For the love of money is a root of all kinds of evils. It is through this craving that some have wandered away from the faith and pierced themselves with many pangs. – 1 Timothy 6:10
In J.R.R. Tolkien's “The Lord of the Rings” – an interesting character named Gollum has a very scary obsession with the One Ring, which he calls “my precious”. He is so absorbed with the object and its powers that his life is consumed with the owning of it and to making sure no one gets it.
One Ring altered Gollum's behaviour. When he didn't have it, he became a weak and sorry creature. But, when he possessed it – it caused him to feel powerful and selfish.
Bill Ward recently authored a fascinating article entitled, “Possessed by Money” [StarTribune]. He interviewed a professor at the University of Minnesota (Kathleen Vohs) on some recent studies she's done on what happens in people's minds “in the context of wealth”.
Her findings showed that it wasn't so much that wealthy people were the ones who became “mean” or “standoffish”. It was those who were constantly in the pursuit of wealth.

PROBLEM:
According to the text about the love of money, what is the title of the article Bill Ward recently authored?

INPUT DATA:
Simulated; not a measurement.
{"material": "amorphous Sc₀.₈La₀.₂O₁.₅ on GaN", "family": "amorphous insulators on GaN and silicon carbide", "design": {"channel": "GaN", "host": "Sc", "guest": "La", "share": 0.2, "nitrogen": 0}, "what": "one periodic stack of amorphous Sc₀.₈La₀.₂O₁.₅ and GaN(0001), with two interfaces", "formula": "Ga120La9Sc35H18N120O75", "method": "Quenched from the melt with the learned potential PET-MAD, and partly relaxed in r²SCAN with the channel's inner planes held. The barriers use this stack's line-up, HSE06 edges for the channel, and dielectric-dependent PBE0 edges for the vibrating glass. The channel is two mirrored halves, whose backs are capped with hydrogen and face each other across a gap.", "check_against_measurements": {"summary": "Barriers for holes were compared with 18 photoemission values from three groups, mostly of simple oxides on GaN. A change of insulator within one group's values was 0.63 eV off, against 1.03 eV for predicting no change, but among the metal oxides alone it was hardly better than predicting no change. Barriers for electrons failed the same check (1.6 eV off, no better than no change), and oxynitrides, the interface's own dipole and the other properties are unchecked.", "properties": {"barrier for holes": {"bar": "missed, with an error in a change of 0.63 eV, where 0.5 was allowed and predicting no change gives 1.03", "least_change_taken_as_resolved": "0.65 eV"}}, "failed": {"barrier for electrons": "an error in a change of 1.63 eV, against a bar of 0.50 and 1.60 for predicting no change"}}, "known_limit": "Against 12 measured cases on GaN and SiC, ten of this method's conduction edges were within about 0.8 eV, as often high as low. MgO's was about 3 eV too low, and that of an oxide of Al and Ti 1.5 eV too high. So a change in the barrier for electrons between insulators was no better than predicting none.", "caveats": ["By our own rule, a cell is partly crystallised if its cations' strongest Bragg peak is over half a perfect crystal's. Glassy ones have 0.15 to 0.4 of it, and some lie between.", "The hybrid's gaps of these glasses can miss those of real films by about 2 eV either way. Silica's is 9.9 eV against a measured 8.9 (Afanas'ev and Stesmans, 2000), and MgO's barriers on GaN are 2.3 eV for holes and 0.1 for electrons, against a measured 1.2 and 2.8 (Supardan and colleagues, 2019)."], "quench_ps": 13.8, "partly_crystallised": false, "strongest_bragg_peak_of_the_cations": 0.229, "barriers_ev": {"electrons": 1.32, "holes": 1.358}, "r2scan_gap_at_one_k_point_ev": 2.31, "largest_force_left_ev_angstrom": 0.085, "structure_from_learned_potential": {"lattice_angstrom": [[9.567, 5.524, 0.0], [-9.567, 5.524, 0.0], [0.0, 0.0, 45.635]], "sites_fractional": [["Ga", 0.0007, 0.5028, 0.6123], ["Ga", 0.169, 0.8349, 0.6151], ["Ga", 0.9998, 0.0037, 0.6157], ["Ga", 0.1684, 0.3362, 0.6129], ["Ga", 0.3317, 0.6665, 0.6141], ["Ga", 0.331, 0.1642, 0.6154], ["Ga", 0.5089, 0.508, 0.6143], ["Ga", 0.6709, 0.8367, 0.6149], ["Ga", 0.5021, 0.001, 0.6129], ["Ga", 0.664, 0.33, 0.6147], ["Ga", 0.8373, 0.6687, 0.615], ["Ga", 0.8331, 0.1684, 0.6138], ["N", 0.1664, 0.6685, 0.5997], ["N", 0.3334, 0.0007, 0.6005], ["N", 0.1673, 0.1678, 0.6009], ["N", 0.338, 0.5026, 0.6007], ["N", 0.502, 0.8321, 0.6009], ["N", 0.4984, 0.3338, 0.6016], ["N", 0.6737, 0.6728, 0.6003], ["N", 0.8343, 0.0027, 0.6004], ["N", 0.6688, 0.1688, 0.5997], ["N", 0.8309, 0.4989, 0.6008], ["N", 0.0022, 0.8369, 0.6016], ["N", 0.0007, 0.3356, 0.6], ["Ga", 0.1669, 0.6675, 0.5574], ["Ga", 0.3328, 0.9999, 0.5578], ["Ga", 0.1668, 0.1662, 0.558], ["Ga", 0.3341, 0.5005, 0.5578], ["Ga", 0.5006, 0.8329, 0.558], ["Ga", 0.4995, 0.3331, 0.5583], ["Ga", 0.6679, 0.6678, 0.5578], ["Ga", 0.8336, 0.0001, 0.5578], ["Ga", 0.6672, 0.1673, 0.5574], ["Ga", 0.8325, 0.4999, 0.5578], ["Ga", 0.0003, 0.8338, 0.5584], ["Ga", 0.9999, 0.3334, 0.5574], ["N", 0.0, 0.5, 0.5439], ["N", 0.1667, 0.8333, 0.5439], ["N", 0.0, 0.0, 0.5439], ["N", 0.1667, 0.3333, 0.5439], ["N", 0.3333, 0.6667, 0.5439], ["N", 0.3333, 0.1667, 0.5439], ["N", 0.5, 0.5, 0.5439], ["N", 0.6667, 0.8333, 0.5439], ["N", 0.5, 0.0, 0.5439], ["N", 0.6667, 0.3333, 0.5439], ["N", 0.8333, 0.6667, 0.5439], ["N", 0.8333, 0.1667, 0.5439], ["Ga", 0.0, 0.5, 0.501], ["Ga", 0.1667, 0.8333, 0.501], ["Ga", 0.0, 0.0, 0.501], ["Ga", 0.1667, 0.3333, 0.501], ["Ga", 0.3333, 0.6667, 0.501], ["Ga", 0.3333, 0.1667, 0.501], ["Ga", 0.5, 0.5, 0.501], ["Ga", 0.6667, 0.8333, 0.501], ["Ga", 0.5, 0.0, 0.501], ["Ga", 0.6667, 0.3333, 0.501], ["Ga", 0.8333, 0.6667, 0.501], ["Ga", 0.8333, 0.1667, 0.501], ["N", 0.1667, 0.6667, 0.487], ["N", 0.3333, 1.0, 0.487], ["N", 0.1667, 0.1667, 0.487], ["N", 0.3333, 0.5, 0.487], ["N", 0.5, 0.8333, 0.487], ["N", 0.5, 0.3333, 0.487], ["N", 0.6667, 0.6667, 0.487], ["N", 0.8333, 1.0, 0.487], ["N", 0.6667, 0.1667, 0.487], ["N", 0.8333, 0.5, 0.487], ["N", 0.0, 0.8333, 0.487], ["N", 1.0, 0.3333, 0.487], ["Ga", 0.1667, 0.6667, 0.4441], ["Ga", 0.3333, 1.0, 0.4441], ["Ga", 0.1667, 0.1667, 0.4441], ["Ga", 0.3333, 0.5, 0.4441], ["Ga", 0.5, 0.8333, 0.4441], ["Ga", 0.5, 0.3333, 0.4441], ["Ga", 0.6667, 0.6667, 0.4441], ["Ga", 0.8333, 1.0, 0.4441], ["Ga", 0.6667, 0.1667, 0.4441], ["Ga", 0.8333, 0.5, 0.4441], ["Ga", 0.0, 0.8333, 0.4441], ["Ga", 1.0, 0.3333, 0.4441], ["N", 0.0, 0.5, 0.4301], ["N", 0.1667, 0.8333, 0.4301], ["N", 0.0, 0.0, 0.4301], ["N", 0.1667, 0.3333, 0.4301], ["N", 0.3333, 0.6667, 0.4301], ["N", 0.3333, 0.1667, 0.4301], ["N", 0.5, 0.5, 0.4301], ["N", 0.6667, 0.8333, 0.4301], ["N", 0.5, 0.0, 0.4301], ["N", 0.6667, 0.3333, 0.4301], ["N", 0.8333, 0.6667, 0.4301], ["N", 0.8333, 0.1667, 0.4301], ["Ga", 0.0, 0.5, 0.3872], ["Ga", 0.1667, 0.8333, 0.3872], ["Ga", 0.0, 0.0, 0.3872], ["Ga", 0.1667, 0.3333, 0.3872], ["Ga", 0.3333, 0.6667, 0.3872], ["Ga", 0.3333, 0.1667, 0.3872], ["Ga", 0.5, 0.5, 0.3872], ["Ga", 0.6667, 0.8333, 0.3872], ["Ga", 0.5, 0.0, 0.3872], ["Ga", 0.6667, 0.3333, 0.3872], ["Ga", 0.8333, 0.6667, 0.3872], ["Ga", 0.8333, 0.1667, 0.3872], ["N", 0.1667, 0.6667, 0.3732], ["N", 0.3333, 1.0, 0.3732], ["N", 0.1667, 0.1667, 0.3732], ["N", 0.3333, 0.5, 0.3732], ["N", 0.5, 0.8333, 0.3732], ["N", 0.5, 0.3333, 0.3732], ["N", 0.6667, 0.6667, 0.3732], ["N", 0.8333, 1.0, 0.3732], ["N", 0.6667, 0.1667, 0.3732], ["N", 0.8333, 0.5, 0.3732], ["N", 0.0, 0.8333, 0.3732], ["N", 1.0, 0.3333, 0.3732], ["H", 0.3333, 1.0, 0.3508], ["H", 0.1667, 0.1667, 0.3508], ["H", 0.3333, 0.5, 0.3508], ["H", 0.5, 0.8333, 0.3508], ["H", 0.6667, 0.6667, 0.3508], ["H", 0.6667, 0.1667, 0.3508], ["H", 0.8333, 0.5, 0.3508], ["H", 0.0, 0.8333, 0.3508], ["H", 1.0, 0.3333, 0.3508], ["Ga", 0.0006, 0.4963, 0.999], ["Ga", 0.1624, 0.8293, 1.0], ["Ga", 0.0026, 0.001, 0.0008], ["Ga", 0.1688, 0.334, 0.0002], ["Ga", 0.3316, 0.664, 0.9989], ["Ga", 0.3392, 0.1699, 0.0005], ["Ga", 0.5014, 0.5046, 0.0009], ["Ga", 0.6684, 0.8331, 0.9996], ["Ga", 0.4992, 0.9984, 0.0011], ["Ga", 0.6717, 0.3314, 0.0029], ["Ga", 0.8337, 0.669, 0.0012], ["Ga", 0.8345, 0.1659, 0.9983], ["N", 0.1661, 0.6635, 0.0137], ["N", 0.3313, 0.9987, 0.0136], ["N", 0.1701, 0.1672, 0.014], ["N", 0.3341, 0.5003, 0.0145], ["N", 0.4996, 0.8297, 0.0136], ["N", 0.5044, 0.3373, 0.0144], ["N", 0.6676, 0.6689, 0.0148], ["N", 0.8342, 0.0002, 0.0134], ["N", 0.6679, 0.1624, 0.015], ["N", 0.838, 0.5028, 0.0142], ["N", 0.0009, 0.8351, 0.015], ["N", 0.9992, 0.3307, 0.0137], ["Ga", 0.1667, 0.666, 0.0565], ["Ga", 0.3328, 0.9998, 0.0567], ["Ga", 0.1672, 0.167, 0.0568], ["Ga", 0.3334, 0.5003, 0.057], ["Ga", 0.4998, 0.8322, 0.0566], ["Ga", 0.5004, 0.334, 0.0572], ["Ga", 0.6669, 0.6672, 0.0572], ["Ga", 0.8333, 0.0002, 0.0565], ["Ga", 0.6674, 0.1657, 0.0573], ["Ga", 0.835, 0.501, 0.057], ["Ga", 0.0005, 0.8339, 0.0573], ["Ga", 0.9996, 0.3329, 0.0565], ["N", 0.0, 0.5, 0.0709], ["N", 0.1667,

TASK OUTPUT:
“Possessed by Money”